The Children of Chabannes
Directed by Lisa Gossels and Dean Wetherell
A Perennial release Opens June 9

Pop & Me
Directed by Chris Roe
A Seventh Art release Opens June 9

Americans are notoriously more oriented toward geography than history. Unlike Sunshine, which examines a lineage of fathers and sons over a period of 125 years while seldom moving outside of Budapest, Pop & Me, like a pint-size M:I-2, jets around the world in six months on the impossible mission of restoring the tattered relationship between Chris Roe, an aspiring filmmaker, and his father, Richard Roe, a self-made millionaire. The elder Roe is in the throes of a midlife crisis, exacerbated by having just lost most of his money and having been divorced by his wife. The father wants to revisit the happiest time of his life—a 1979 trip around the world taken in the company of his wife and three young sons.

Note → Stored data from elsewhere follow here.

First-principles data

yttrium dioxycarbonate (Cmcm) by HSE06 -> calculated direct band gap 6.03 eV, calculated SOC-corrected band gap 6.03 eV
GdPtF7 (P21/c) by r2SCAN -> calculated direct band gap 2.98 eV, calculated SOC-corrected band gap 2.79 eV
Ag2AuPSe4 (I-4) by HSE06 -> calculated direct band gap 0.84 eV, calculated SOC-corrected band gap 0.77 eV, calculated direct band gap with SOC 0.77 eV
Na3Nd2DyTe6 (C2/m) by HSE06 (remark: 4f levels left out) -> calculated direct band gap 2.31 eV, calculated SOC-corrected band gap 1.42 eV, calculated direct band gap with SOC 2.20 eV
Y2SiCl2 (P-3m1) by HSE06 -> calculated direct band gap 0.82 eV, calculated SOC-corrected band gap 0.27 eV
Ni(NO3)2·6H2O (P-1) by HSE06 -> calculated direct band gap 5.09 eV
MnSeO4·5H2O (P-1) by HSE06 -> calculated direct band gap 4.06 eV
BaBi2SnS6 (R3) by HSE06 -> calculated direct band gap 1.94 eV, calculated SOC-corrected band gap 1.03 eV, calculated direct band gap with SOC 1.27 eV
Pb4SnS5 (I4/mmm) by HSE06 -> calculated direct band gap 0.38 eV, calculated SOC-corrected band gap 0.00 eV [measured: Pb0.8Sn0.2S (alloy, Pnma): band gap = 1.22 eV (295 K, diffuse reflectance)]
double perovskite Sr2FeSbO6 (P2_1/c) by HSE06 -> calculated direct band gap 3.48 eV, calculated SOC-corrected band gap 3.47 eV
RbSrGaF6 (P312) by r2SCAN -> calculated direct band gap 6.75 eV
Cs2KTaPo4 (I-42m) by HSE06 -> calculated direct band gap 1.76 eV, calculated SOC-corrected band gap 1.28 eV, calculated direct band gap with SOC 1.28 eV
Rb2LiPCl6 (Fm-3m) by HSE06 -> calculated direct band gap 3.76 eV, calculated SOC-corrected band gap 3.28 eV
Rb3ZrF7 (Cm) by HSE06 -> calculated direct band gap 8.12 eV, calculated SOC-corrected band gap 8.12 eV
RbNaI2 (R-3m) by HSE06 -> calculated direct band gap 4.74 eV, calculated SOC-corrected band gap 4.38 eV, calculated direct band gap with SOC 4.38 eV
RbCaHgBr5 (C2/c) by r²SCAN+rVV10 -> calculated direct band gap 2.83 eV, calculated SOC-corrected band gap 2.73 eV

Crystal & Symmetry & Theory & Lattice parameter a [Å] & Lattice parameter c [Å] \\
\hline
Ta3Nb2VC6 & P3m1, no. 156 & r2SCAN meta-GGA & 3.133 & 15.27 \\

DFT results

* atomic H adsorbed on Ir(111) precovered with 1.9 CH2CHCH2 per nm², 1.03 nm² cell: r2SCAN+rVV10//rev-vdW-DF2 (remark: the same calculation in rev-vdW-DF2 missed its lab check on clean surfaces) ΔEf (vs. H₂(g)) -0.55 eV, ΔE_ads relative to the clean surface (positive = weaker adsorption) 0.07 eV
* CH3COH adsorbed on Rh(111): r2SCAN+rVV10//rev-vdW-DF2 (remark: the same calculation in rev-vdW-DF2 missed its lab check; the slab's lower magnetic state isn't used) formation energy relative to CH₄(g), H₂O(g) and H₂(g) 1.61 eV
* CH3CHC adsorbed on Si-terminated IrSi(011) (axes b < a < c): optB88-vdW//rev-vdW-DF2 (remark: the same calculation in rev-vdW-DF2 missed its lab check) formation energy ΔEf with respect to gaseous CH₄ and H₂ 2.93 eV
* Cu(cod) adsorbed on Al-terminated θ-CuAl2(001), cod: 1,5-cyclooctadiene: rev-vdW-DF2 (remark: this method missed its lab check) E_f [reference phases: Cu(s), CH₄(g), H₂(g)] 7.16 eV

Calculated properties

Compound; Method; Remark; Result
TiI₃* dissociation to TiI₂* + I* on the Ti₅Si₃(0001) surface exposing both Si and Ti; rev-vdW-DF2; the saddle is mainly another motion than the bond's breaking; "Ti-I distance in the transition state (breaking bond) 2.93 Å; magnitude of the transition state's imaginary frequency (rigid slab) 10 cm-1; net Bader charge on the adsorbate in the transition state -0.43 e; zero-point correction to the forward barrier 0.00 eV"
TiI4* → TiI3* + I* on the Si/Ti-terminated C54-TiSi2(131) surface (lattice parameters a < b < c); rev-vdW-DF2; "the saddle has no imaginary mode on a rigid slab; it probably has a faster way to split"; "Ti-I distance in the transition state (breaking bond) 3.20 Å; net Bader charge on the adsorbate in the transition state -0.64 e; zero-point correction to the forward barrier -0.01 eV"
TiI₃* dissociation to TiI₂* + I* on the TiN(100) surface exposing both N and Ti; rev-vdW-DF2; the saddle has no imaginary mode on a rigid slab; "Ti-I distance in the transition state (breaking bond) 4.42 Å; net Bader charge on the adsorbate in the transition state -0.49 e; zero-point correction to the forward barrier -0.01 eV"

Calculated properties

| Compound | Symmetry | Functional | Result |
|---|---|---|---|
| Bi2NiO6 | P4_2/mnm, No. 136 | r2SCAN+U | MFP above which phonons contribute half of κ_L at room temperature from the Boltzmann transport equation with r²SCAN+U 53.0 nm; four-phonon contribution to the total scattering rate of heat-carrying phonons at room temperature (BTE, r2SCAN+U) 7.5 % |
| AlNbO4 | Cmmm, No. 65 | HSE06 | computed VBM–CBM gap 3.05 eV |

Chris seizes on his father's invitation to accompany him as an opportunity to break through the anger that separates them. It's also a way of making a documentary about fathers and sons on his father's dime. The last of Dad's fortune is spent on plane tickets and food and travel expenses, not just for two, but also for the cameraman whose constant presence is a guarantee against the intimacy that the son and father both claim to desire. For the purpose of this indie documentary, the Roes visit families in about 20 countries, but they are so blinded by their own neurotic power struggle that they are only capable of viewing other relationships in terms of their own. Tears flow, but the most revelatory moment is provided not by the spectacle of the Roes clinging to each other on a bungee cord, but by Julian Lennon, who pops up on the beach in Monaco to give a terse evaluation of his father: "He loved the world more than he loved me."